Here's a breakdown of the snubs and surprises at the 86th Oscar nominations:
"Captain Phillips.'' Tom Hanks is widely beloved by the academy, having been nominated five times previously, and winning for "Forest Gump'' and "Philadelphia.'' But even though "Captain Phillips,'' in which Hanks plays the title role, was nominated six times, Hanks was denied an actor nod for his lead performance.
"All Is Lost.'' Robert Redford, expected by many to be nominated for his solo roll in the shipwreck drama, also missed out on a best actor nod, which he's never won.
"Lee Daniels' the Butler.'' If the lack of Golden Globe nominations was any indication, it's no surprise this film was given little love by the academy. But a complete shutout is a shock. At least Oprah still has a chance to take home a trophy for her performance as Gloria Gaines at the Screen Actors Guild Awards this weekend.
"Blue Jasmine.'' Though the film received three nominations, including a best actress bid for Cate Blanchett, best supporting actress for Sally Hawkins, and original screenplay, writer-director Woody Allen was left out of the directing category.
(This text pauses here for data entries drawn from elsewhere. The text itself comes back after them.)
Relaxed structures from a DFT study of S on O's site in Y3Al5O12 (Ia-3d)

They can include metastable forms and reference structures, such as a clean host or a free molecule. Learned potentials proposed many of the starting structures, and made any amorphous part.

A periodic cell (Al20O47SY12), relaxed in r2SCAN:
80
Lattice="6.0052 6.0052 -6.0052 6.0052 6.0052 6.0052 6.0052 -6.0052 -6.0052" pbc="T T T"
O 11.636 0.627 -10.236
Al 10.489 0.005 -9.057
Al 9.037 2.977 -9.001
O 13.24 2.403 -8.662
O 9.374 1.212 -8.415
Al 12.034 3.011 -7.529
O 8.415 3.376 -7.211
O 7.774 -0.363 -6.63
O 6.609 -4.236 -6.395
O 11.367 1.806 -6.44
O 12.621 4.243 -6.396
Al 11.949 -0.044 -6.203
Al 8.985 -1.501 -6.037
Y 9.014 1.493 -5.999
Al 9.014 4.503 -5.992
Y 15.011 4.496 -5.991
Al 5.994 5.994 -5.963
O 6.599 1.776 -5.634
O 10.216 -0.376 -5.485
O 7.805 5.643 -5.399
O 13.792 6.383 -5.402
O 8.403 -2.62 -4.801
O 14.496 2.677 -4.806
O 9.598 3.377 -4.777
Y 6.011 -3.003 -4.523
Al 5.994 2.984 -4.499
Y 11.894 3.197 -4.525
O 6.387 -0.604 -4.238
S 12.588 0.735 -4.222
O 11.633 5.468 -4.217
O 8.646 1.201 -3.614
O 15.355 4.801 -3.609
O 9.384 7.235 -3.614
O 4.787 2.376 -3.369
O 7.224 3.587 -3.385
O 13.217 8.42 -3.367
Al 9.008 -2.997 -3.011
Y 4.542 -0.008 -3.024
Al 7.511 -0.008 -3.019
Al 8.992 2.998 -2.988
Y 7.517 6.003 -3.038
Al 10.497 6.029 -2.985
Y 13.508 6.021 -2.996
Y 10.479 0 -2.909
O 4.823 -2.408 -2.657
O 13.207 3.609 -2.658
O 10.742 2.427 -2.602
O 8.625 -1.222 -2.393
O 9.379 4.79 -2.415
O 2.733 1.176 -2.265
O 5.62 5.357 -1.885
O 6.387 0.607 -1.801
O 11.631 6.613 -1.779
Y 6.005 2.973 -1.522
Al 12.006 2.986 -1.517
Y 11.98 8.981 -1.485
O 8.387 2.626 -1.217
O 3.597 3.379 -1.234
O 9.611 8.633 -1.229
O 7.803 6.368 -0.744
O 4.243 -0.395 -0.581
O 10.219 0.37 -0.596
O 11.409 4.212 -0.379
Al 6.017 0.031 -0.015
Y 3.042 1.516 0.021
Al 9 1.505 -0.001
Y 8.985 4.505 -0.004
Al 11.999 5.996 -0.011
Al 8.976 7.498 -0.016
O 6.609 4.205 0.303
O 5.405 1.804 0.364
O 11.377 10.216 0.416
O 10.196 6.358 0.595
O 9.611 2.63 1.207
Al 6.011 3.036 1.493
O 8.707 4.733 2.473
O 4.789 3.629 2.628
Al 9 8.998 2.996
Al 7.669 5.838 3.341
O 6.357 5.303 4.339

A periodic cell (Al20O47SY12, charge +2), relaxed in r2SCAN:
80
Lattice="6.0052 6.0052 -6.0052 6.0052 6.0052 6.0052 6.0052 -6.0052 -6.0052" pbc="T T T"
O 11.613 0.598 -10.257
Al 10.463 -0.038 -9.089
Al 9.045 2.971 -9.01
Al 9.014 -2.994 -8.829
O 13.243 2.407 -8.651
O 9.366 1.182 -8.437
Al 12.045 3.019 -7.518
O 8.394 3.395 -7.228
O 7.819 -0.356 -6.6
O 6.604 -4.238 -6.394
O 11.377 1.823 -6.404
O 12.665 4.232 -6.362
Al 11.971 -0.016 -6.237
Al 6.017 -0.019 -6.011
Y 8.987 1.511 -6.017
Al 9.001 4.514 -6.006
Y 15.018 4.553 -6.015
Al 9.036 -1.457 -5.949
O 6.589 1.784 -5.63
O 10.294 -0.313 -5.365
O 7.79 5.656 -5.449
O 13.797 6.385 -5.388
O 8.418 -2.601 -4.766
O 14.1 2.136 -4.76
O 9.536 3.382 -4.779
Y 6.014 -3.006 -4.524
Al 5.969 3.002 -4.511
Y 11.741 3.287 -4.515
S 12.945 0.976 -4.299
O 6.388 -0.607 -4.23
O 11.62 5.488 -4.213
O 15.319 4.711 -3.662
O 8.632 1.212 -3.622
O 9.368 7.236 -3.572
O 4.714 2.415 -3.403
O 7.191 3.588 -3.376
O 13.226 8.421 -3.373
Y 7.498 5.968 -3.084
Al 8.993 -2.987 -3
Y 4.567 -0.014 -3.028
Al 7.506 0.008 -3.016
Y 10.452 0.003 -2.962
Al 8.961 2.989 -2.981
Al 10.489 6.029 -2.969
Y 13.489 6.028 -2.991
O 13.211 3.578 -2.679
O 4.824 -2.412 -2.644
O 10.748 2.384 -2.631
O 8.648 -1.187 -2.383
O 9.388 4.767 -2.425
O 2.771 1.203 -2.195
O 5.585 5.357 -1.884
O 6.38 0.62 -1.8
O 11.63 6.623 -1.769
Y 6.001 2.996 -1.507
Al 12.002 2.973 -1.519
Y 12.003 8.983 -1.497
O 8.369 2.628 -1.21
O 3.635 3.424 -1.152
O 9.577 8.677 -1.156
O 7.795 6.305 -0.812
O 4.258 -0.408 -0.57
O 10.189 0.36 -0.616
O 11.422 4.209 -0.39
Al 9.02 7.377 -0.163
Al 6.025 0.048 -0.016
Al 11.987 0.012 0.01
Al 8.991 1.51 0.003
Y 9.011 4.466 -0.01
Y 3.071 1.526 0.09
O 5.416 1.814 0.366
O 6.587 4.268 0.357
O 11.385 10.233 0.367
O 10.208 6.335 0.575
O 9.619 2.63 1.205
Al 6.008 3.038 1.505
O 8.723 4.748 2.485
O 4.78 3.62 2.65
Al 7.75 5.848 3.409
O 6.318 5.374 4.222

A periodic cell (Al20O47SY12, charge +4), relaxed in r2SCAN:
80
Lattice="6.0052 6.0052 -6.0052 6.0052 6.0052 6.0052 6.0052 -6.0052 -6.0052" pbc="T T T"
O 11.632 0.623 -10.257
Al 10.474 0.039 -9.09
Al 9.121 2.896 -9.1
Al 9.068 -2.744 -8.883
O 13.243 2.372 -8.624
O 9.369 1.219 -8.366
Al 12.056 2.962 -7.471
O 8.341 3.627 -7.253
O 7.816 -0.345 -6.618
O 6.647 -4.239 -6.4
O 12.602 4.247 -6.368
O 11.524 1.752 -6.229
Y 14.995 4.567 -6.058
Al 9.009 -1.464 -5.963
Y 8.965 1.511 -5.989
Al 9.052 4.563 -5.898
O 6.593 1.786 -5.636
O 10.275 -0.324 -5.387
O 7.779 5.663 -5.44
O 13.773 6.395 -5.417
O 8.391 -2.579 -4.753
O 9.585 3.366 -4.787
O 14.252 2.297 -4.738
Y 6.026 -3.011 -4.512
Al 5.959 3.006 -4.508
Y 11.815 3.259 -4.471
O 11.563 5.477 -4.265
O 6.388 -0.609 -4.238
O 15.327 4.839 -3.694
O 8.644 1.208 -3.635
O 9.345 7.228 -3.591
O 4.662 2.433 -3.375
O 7.19 3.576 -3.384
O 13.23 8.445 -3.336
Y 4.588 0.004 -3.126
Y 7.481 5.961 -3.053
Al 8.967 -2.984 -2.995
Al 7.51 0.009 -3.019
Y 10.474 -0.024 -2.984
Al 8.972 2.977 -2.979
Al 10.468 6.015 -2.987
Y 13.463 6.091 -3.034
O 13.251 3.635 -2.665
O 4.826 -2.486 -2.601
O 10.786 2.374 -2.643
O 8.639 -1.189 -2.378
O 9.366 4.767 -2.428
O 5.554 5.34 -1.898
O 6.355 0.629 -1.83
O 11.614 6.608 -1.792
Y 6.025 2.97 -1.498
Al 12.027 2.977 -1.513
Y 11.867 8.921 -1.48
O 8.365 2.63 -1.222
O 3.577 3.359 -1.165
O 9.553 8.662 -1.176
O 4.12 -0.295 -0.718
O 7.751 6.299 -0.702
O 10.194 0.352 -0.64
O 11.422 4.202 -0.389
Al 5.936 5.921 -0.252
Al 9.014 7.379 -0.157
Al 6.007 0.061 -0.051
Al 11.961 0.023 0.005
Al 8.991 1.492 -0.04
Y 9.021 4.454 -0.01
Al 12.028 5.968 -0.027
Y 3.023 1.557 0.169
O 5.402 1.813 0.37
O 6.565 4.281 0.386
O 11.36 10.225 0.362
O 10.219 6.347 0.565
O 9.653 2.565 1.174
Al 5.999 3.033 1.516
S 7.441 7.123 2.1
O 8.791 4.659 2.399
O 4.749 3.595 2.64
O 8.373 7.008 3.434
Al 7.933 5.134 3.817
O 6.286 5.356 4.178

A periodic cell (Al20O47SY12, charge -1, atomic moments summing to 0.7 μB), relaxed in r2SCAN:
80
Lattice="6.0052 6.0052 -6.0052 6.0052 6.0052 6.0052 6.0052 -6.0052 -6.0052" pbc="T T T"
O 11.641 0.626 -10.245
Al 10.493 0.005 -9.066
Al 9.034 2.974 -9.007
O 13.238 2.398 -8.681
O 9.381 1.213 -8.434
Al 12.035 3.008 -7.547
O 8.427 3.384 -7.221
O 7.775 -0.367 -6.633
O 11.37 1.794 -6.478
O 6.617 -4.23 -6.399
O 12.612 4.235 -6.415
Al 11.946 -0.047 -6.214
Al 8.984 -1.504 -6.048
Y 9.024 1.496 -5.991
Al 9.012 4.505 -5.998
Y 15.03 4.496 -6.024
Al 5.998 5.997 -5.976
O 6.59 1.777 -5.631
O 10.222 -0.395 -5.504
O 7.807 5.646 -5.399
O 13.791 6.385 -5.418
O 8.402 -2.623 -4.815
O 14.511 2.676 -4.812
O 9.588 3.394 -4.775
Y 6.012 -3.001 -4.538
Al 6.002 2.988 -4.501
Y 11.896 3.167 -4.522
O 6.384 -0.601 -4.245
S 12.568 0.733 -4.235
O 11.623 5.465 -4.229
O 8.626 1.212 -3.61
O 15.367 4.798 -3.611
O 9.382 7.23 -3.628
O 4.797 2.378 -3.37
O 7.226 3.593 -3.382
O 13.224 8.423 -3.392
Y 4.544 -0.004 -3.036
Al 7.507 -0.006 -3.025
Al 8.999 2.998 -2.991
Y 7.522 6.001 -3.045
Al 10.496 6.024 -2.996
Y 13.504 6.015 -3.007
Y 10.486 -0.006 -2.927
O 4.824 -2.405 -2.672
O 10.738 2.444 -2.583
O 13.22 3.601 -2.649
O 8.604 -1.233 -2.414
O 9.375 4.795 -2.414
O 2.74 1.177 -2.272
O 5.624 5.356 -1.893
O 6.382 0.602 -1.806
O 11.623 6.605 -1.786
Y 6.009 2.97 -1.53
Al 12.009 2.994 -1.517
Y 11.976 8.997 -1.498
O 8.382 2.628 -1.219
O 3.602 3.374 -1.239
O 9.602 8.614 -1.249
O 7.803 6.368 -0.756
O 4.241 -0.394 -0.593
O 10.23 0.388 -0.59
O 11.411 4.218 -0.379
Al 6.019 0.017 -0.02
Y 3.042 1.513 0.013
Al 9.002 1.505 -0.008
Y 8.988 4.507 -0.01
Al 12.005 6.004 -0.021
Al 8.976 7.498 -0.023
O 5.407 1.795 0.347
O 6.61 4.2 0.287
O 11.392 10.225 0.425
O 10.197 6.359 0.588
O 9.611 2.631 1.199
Al 6.012 3.026 1.475
O 8.716 4.73 2.469
O 4.782 3.608 2.595
Al 3.004 3.005 2.983
Al 9.006 9.002 2.986
Al 7.676 5.847 3.316
O 6.39 5.313 4.339

A periodic cell (Al20O47SY12, charge +1, atomic moments summing to 0.8 μB), relaxed in r2SCAN:
80
Lattice="6.0052 6.0052 -6.0052 6.0052 6.0052 6.0052 6.0052 -6.0052 -6.0052" pbc="T T T"
O 11.628 0.612 -10.255
Al 10.479 -0.018 -9.084
Al 9.045 2.968 -9.02
O 13.243 2.403 -8.664
O 9.375 1.196 -8.433
Al 12.039 3.012 -7.531
O 8.406 3.391 -7.234
O 7.807 -0.361 -6.623
O 6.601 -4.24 -6.407
O 11.369 1.815 -6.424
O 12.638 4.243 -6.397
Al 11.966 -0.033 -6.229
Al 9.02 -1.486 -6.008
Y 9.003 1.504 -6.018
Al 9.007 4.51 -6.008
Y 15.005 4.498 -6
Al 17.992 6.001 -5.987
O 6.604 1.777 -5.641
O 10.263 -0.349 -5.424
O 7.794 5.649 -5.435
O 13.794 6.378 -5.406
O 8.415 -2.615 -4.797
O 14.393 2.524 -4.779
O 9.566 3.383 -4.784
Y 6.015 -3.007 -4.53
Al 5.992 2.989 -4.514
Y 11.818 3.26 -4.532
S 12.743 0.837 -4.252
O 6.396 -0.611 -4.244
O 11.624 5.489 -4.226
O 15.347 4.758 -3.652
O 8.643 1.204 -3.629
O 9.377 7.234 -3.608
O 4.768 2.389 -3.391
O 7.212 3.594 -3.388
O 13.224 8.417 -3.381
Y 7.509 5.99 -3.066
Al 9.005 -2.997 -3.018
Y 4.56 -0.011 -3.04
Al 7.512 -0.001 -3.026
Y 10.466 -0.013 -2.95
Al 2.989 2.984 -2.968
Al 8.975 2.991 -2.992
Al 10.493 6.032 -2.982
Y 13.507 6.018 -3.004
O 4.824 -2.413 -2.661
O 13.199 3.609 -2.677
O 10.743 2.399 -2.631
O 8.642 -1.207 -2.399
O 9.385 4.779 -2.422
O 2.746 1.179 -2.249
O 5.606 5.367 -1.889
O 6.387 0.615 -1.813
O 11.638 6.612 -1.782
Y 5.995 2.984 -1.53
Al 12.003 2.977 -1.533
Y 11.988 8.975 -1.5
O 8.378 2.626 -1.222
O 3.608 3.397 -1.223
O 9.609 8.647 -1.218
O 7.806 6.354 -0.759
O 4.25 -0.401 -0.586
O 10.2 0.351 -0.615
O 11.418 4.206 -0.396
Al 9.01 7.458 -0.068
Al 6.022 0.042 -0.03
Y 3.053 1.522 0.034
Al 8.996 1.5 -0.013
Y 9.004 4.484 -0.017
Al 12.018 5.986 -0.017
O 6.601 4.235 0.318
O 5.411 1.81 0.352
O 11.382 10.217 0.384
O 10.213 6.344 0.578
O 9.617 2.623 1.192
Al 6.014 3.033 1.486
O 8.714 4.735 2.46
O 4.789 3.625 2.621
Al 7.712 5.821 3.377
O 6.328 5.326 4.275

A periodic cell (Al20O47SY12, charge +3, atomic moments summing to 0.8 μB), relaxed in r2SCAN:
80
Lattice="6.0052 6.0052 -6.0052 6.0052 6.0052 6.0052 6.0052 -6.0052 -6.0052" pbc="T T T"
O 11.64 0.626 -10.241
Al 10.485 0.039 -9.068
Al 9.128 2.895 -9.098
Al 9.026 -2.807 -9.023
O 13.245 2.376 -8.636
O 9.378 1.227 -8.35
Al 12.057 2.962 -7.478
O 8.359 3.646 -7.287
O 7.816 -0.343 -6.612
O 6.63 -4.246 -6.4
O 12.573 4.261 -6.392
O 11.523 1.748 -6.241
Al 9.016 -1.484 -6.011
Y 8.987 1.501 -5.98
Y 14.979 4.529 -6.036
Al 17.96 6.004 -5.975
Al 9.054 4.571 -5.92
O 6.615 1.789 -5.637
O 10.28 -0.343 -5.406
O 7.78 5.656 -5.412
O 13.771 6.395 -5.417
O 8.402 -2.582 -4.774
O 14.425 2.616 -4.77
O 9.601 3.371 -4.81
Y 6.024 -3.01 -4.514
Al 5.973 2.989 -4.493
Y 11.881 3.251 -4.478
O 11.576 5.481 -4.262
O 6.377 -0.607 -4.232
O 15.338 4.867 -3.662
O 8.652 1.201 -3.632
O 9.356 7.231 -3.613
O 4.71 2.393 -3.353
O 7.206 3.576 -3.381
O 13.232 8.453 -3.334
Y 4.574 0.024 -3.115
Al 8.982 -2.988 -3.002
Al 7.509 0.004 -3.019
Y 10.486 -0.024 -2.959
Al 8.984 2.984 -2.986
Y 7.499 5.977 -3.038
Al 10.475 6.02 -2.991
Y 13.474 6.072 -3.023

Though he may take home the trophy for writing, perhaps it's best to let the gals be the belles of the Oscar ball. It's not like Allen, who hates award shows, would show up anyway.
"Her.'' Spike Jonze was also left out of the directing category for his work on this futuristic love story. But his film earned noms in four other categories, including original score, original song, best picture, production design and original screenplay. Last nominated in 1999 for best director for "Being John Malkovich,'' Jonze has yet to win an Academy Award. Also from "Her,'' Joaquin Phoenix was denied a best actor nomination for his lead role in the futuristic love story. It's a surprising snub after the actor carried the film on only the sound of Scarlett Johansson's voice.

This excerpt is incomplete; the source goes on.